▶ [Exercise] Out of the data below, copy every line with the string "energy".

(Input data Opens)

DFT results

Calculations on ordered Sr0.5Ca0.5TiO3 (space group P4/mmm, tetragonal) with DFT (PBE) yield a volume of 12.0 Å³ per atom.
With DFT (PBE), we obtain for RuAl2 (space group I4/mmm, tetragonal) (-1.5% axial strain along [100] at fixed cross-section) a mean distance to the nearest neighbour of 2.594 Å, a shortest distance from Ru to its first shell of neighbours of 2.594 Å and a longest distance from Ru to its first shell of neighbours of 3.154 Å.
Calculations on WO3 (space group Pm-3m) with DFT (PBEsol) yield a volume of 13.8 Å³ per atom. In the lab, WO3 (P21/c) shows a volume of 13.24 Å³/atom (diffraction).
With DFT-LDA, we obtain for SrScGeH (space group P-6m2, hexagonal) a bulk modulus of 59 GPa.
With SevenNet-l3i5 (machine-learned potential), we obtain for VCu2Ge (space group P4/mmm, tetragonal) a lowest optical phonon at the zone centre (negative if imaginary) of 105.3 cm⁻¹.
Calculations on a sheet of PbO with HSE06 hybrid DFT yield an ionization energy of 5.27 eV.
With DFT (PBEsol), we obtain for Li4GeCO6 (space group C2) (at 16 GPa) a volume of 8.2 Å³ per atom.
With SevenNet-0 (machine-learned potential), we obtain for ordered Sr0.5Ca1.5ZnN2 (space group Amm2, orthorhombic) (+0.75% biaxial strain parallel to (001)) a volume of 17.4 Å³ per atom.
Calculations on rocksalt indium mononitride with DFT-LDA yield a shear modulus (Hill average) of 109.6 GPa, a Young's modulus (Hill average) of 275.4 GPa, an elastic constant C11 of 305.5 GPa, an elastic constant C12 of 130.2 GPa, an elastic constant C44 of 127.3 GPa and a Poisson's ratio (Hill average) of 0.257.
Calculations on YAlN2 (space group I4_1/amd, tetragonal) with DFT (PBE) yield a calculated band gap of 1.16 eV.
Calculations on zincblende Si0.5Ge0.5 (space group F-43m, cubic) with DFT-LDA yield an energy relative to the I212121 order of 11.04 meV/atom.
With DFT-LDA, we obtain for CuAu-I ordered In0.5Ga0.5As (space group P-4m2, tetragonal) an elastic constant C44 of 44.32 GPa, a Poisson's ratio (Hill average) of 0.284, a Vickers hardness (empirical estimate) of 5.107 GPa, a longitudinal speed of sound in a polycrystal of 4.465 km/s, a transverse speed of sound in a polycrystal of 2.454 km/s and an elastic Debye temperature of 279.6 K.
With SevenNet-0 (machine-learned potential), we obtain for Cs2AuCuO2 (space group C2/m, monoclinic) a shear modulus (Hill average) of 6.78 GPa, a Young's modulus (Hill average) of 17.82 GPa, a Poisson's ratio (Hill average) of 0.314, a longitudinal speed of sound in a polycrystal of 2.171 km/s, a transverse speed of sound in a polycrystal of 1.132 km/s and an elastic Debye temperature of 122.5 K.
With vdW-DF, we obtain for Sn3PtS8 (space group R-3m, rhombohedral) (remark: doubtful) an electron effective mass of 0.56 electron masses.
Calculations on Ag2ZnSiSe4 (space group I-4, tetragonal) (uniaxially strained by +1% along [100]) with DFT (PBE) yield an energy relative to the unstrained cell of 0.259 meV/atom and a uniaxial stress, positive in tension of 0.346 GPa.
With DFT (PBEsol), we obtain for Ag2Cu7Sn2Bi (space group P3m1) a density of states within about 0.4 eV of the Fermi level of 0.248 states/eV per atom.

(Input data Closes)

▶ [Result of the task]
Calculations on a sheet of PbO with HSE06 hybrid DFT yield an ionization energy of 5.27 eV.
Calculations on zincblende Si0.5Ge0.5 (space group F-43m, cubic) with DFT-LDA yield an energy relative to the I212121 order of 11.04 meV/atom.
Calculations on Ag2ZnSiSe4 (space group I-4, tetragonal) (uniaxially strained by +1% along [100]) with DFT (PBE) yield an energy relative to the unstrained cell of 0.259 meV/atom and a uniaxial stress, positive in tension of 0.346 GPa.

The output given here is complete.